Those arrested were all Jews who returned from abroad, preferring to live under the Nazi regime rather than remain refugees in foreign countries. No political or any other charge was made against any one of them, except the fact that they had resided abroad.

SHIPPED TO CAMPS

Hundreds are reported as having been seized in the drive. All were shipped to concentration camps. Among those arrested are aged Jews who returned to Germany because they were not able to stand the climatic conditions in other countries.

The return of German Jews to Germany has assumed large proportions during the last weeks following reports spread abroad that the Nazi government intends to modify its anti-Jewish policy. Many of the refugees, still, being German citizens, applied for reentry to Germany at the German consulates abroad.

After proving that during their stay outside Germany they did not engage in any anti-Nazi propaganda, and after submitting evidence that they had not withdrawn any of their capital from Germany, most of these refugees were granted special permits by the German consulates to return to their native land as German citizens. No difficulties were made for them on the German frontier by the German border officials.

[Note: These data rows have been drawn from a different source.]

Relaxed surfaces of BaHfB2O6 (R-3c)

Miller indices refer to the conventional cell with roughly a = 5.2 Å, c = 33.8 Å. A slab's termination, or an adsorbate's site, needn't be the most stable one. Unless it was free, the lattice is the bulk crystal's, which may come from another functional.

A (10-14) slab (12 B, 6 Ba, 6 Hf and 36 O atoms), relaxed in PBEsol:
60
Lattice="5.1351 0 0 0 12.7379 0 0 0 29.8065" pbc="T T F"
O 3.953 3.971 9.706
O 1.182 10.34 9.706
O 1.078 3.031 9.841
B 0.178 4.103 9.793
O 4.057 9.4 9.841
B 4.957 10.472 9.793
O 0.822 5.304 10.061
O 4.313 11.673 10.061
Hf 2.404 4.214 10.964
Hf 2.731 10.583 10.964
Ba 5.049 1.124 11.157
Ba 0.086 7.493 11.157
O 2.892 6.106 11.674
O 2.244 12.475 11.674
O 3.776 3.318 12.346
O 1.359 9.687 12.346
O 1.055 3.647 12.503
O 4.08 10.016 12.503
B 2.45 0.266 12.94
B 2.685 6.635 12.94
B 4.907 3.838 12.963
B 0.228 10.207 12.963
O 3.709 0.308 13.465
O 1.427 6.677 13.465
O 1.383 0.837 13.6
O 3.752 7.206 13.6
O 4.729 4.497 14.165
O 0.406 10.866 14.165
Hf 0 0 14.903
Ba 2.373 3.184 14.903
Hf 0 6.369 14.903
Ba 2.762 9.553 14.903
O 4.729 1.872 15.642
O 0.406 8.241 15.642
O 1.383 5.532 16.207
O 3.752 11.901 16.207
O 3.709 6.061 16.342
O 1.427 12.43 16.342
B 4.907 2.531 16.844
B 0.228 8.9 16.844
B 2.45 6.103 16.867
B 2.685 12.472 16.867
O 1.055 2.722 17.303
O 4.08 9.091 17.303
O 3.776 3.051 17.461
O 1.359 9.42 17.461
O 2.892 0.263 18.132
O 2.244 6.632 18.132
Ba 5.049 5.245 18.65
Ba 0.086 11.614 18.65
Hf 2.404 2.155 18.842
Hf 2.731 8.524 18.842
O 0.822 1.065 19.745
O 4.313 7.434 19.745
B 0.178 2.266 20.014
O 1.078 3.338 19.966
B 4.957 8.635 20.014
O 4.057 9.707 19.966
O 3.953 2.398 20.101
O 1.182 8.767 20.101

A (01-18) slab (16 B, 8 Ba, 8 Hf and 48 O atoms), relaxed in PBEsol:
80
Lattice="5.1351 0 0 0 16.3626 0 0 0 27.0926" pbc="T T F"
O 5.053 3.449 8.209
O 0.082 11.63 8.209
O 4.036 7.161 8.356
O 1.099 15.342 8.356
B 0.022 2.252 8.779
O 1.267 6.797 8.805
B 5.113 10.433 8.779
O 3.868 14.978 8.805
Ba 2.571 4.179 8.919
Ba 2.564 12.36 8.919
B 5.061 6.572 9.055
B 0.074 14.753 9.055
Hf 2.543 0.133 9.17
O 4.035 1.488 9.175
O 1.268 1.724 9.176
Hf 2.592 8.314 9.17
O 1.101 9.67 9.175
O 3.867 9.905 9.176
O 4.719 5.712 10.086
O 0.416 13.894 10.086
O 2.833 8.074 11.111
O 2.303 16.255 11.111
O 1.502 3.971 11.467
O 3.633 12.153 11.467
O 3.828 3.566 11.784
O 1.308 11.747 11.784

Upon reaching Germany they were not only certain that nothing would happen to them but they were even anxious that those members of their families who still remained abroad should also return to Germany.

SHOE MAN SEIZED

The mass arrests which started today indicate definitely that the Nazi government does not desire the return of those German Jews who fled abroad, even if they did not engage in anti-German propaganda there.

Among those seized is the well-known Jewish shoe manufacturer Krojanker, who, being anxious to return to Germany, has transferred all his deposits from foreign countries to the German Reichsbank, in order to have a clear record showing that his entire capital is deposited in Germany in accordance with the existing exchange regulations.

Regulations issued by General Goering as the Minister of Interior soon after Hitler came to power provide that all those German citizens who fled from Germany during the first months of the Nazi regime may be readmitted to Germany if they prove that they have not conducted anti-Nazi propaganda abroad and have been registered all the time with the German consulates there as German citizens.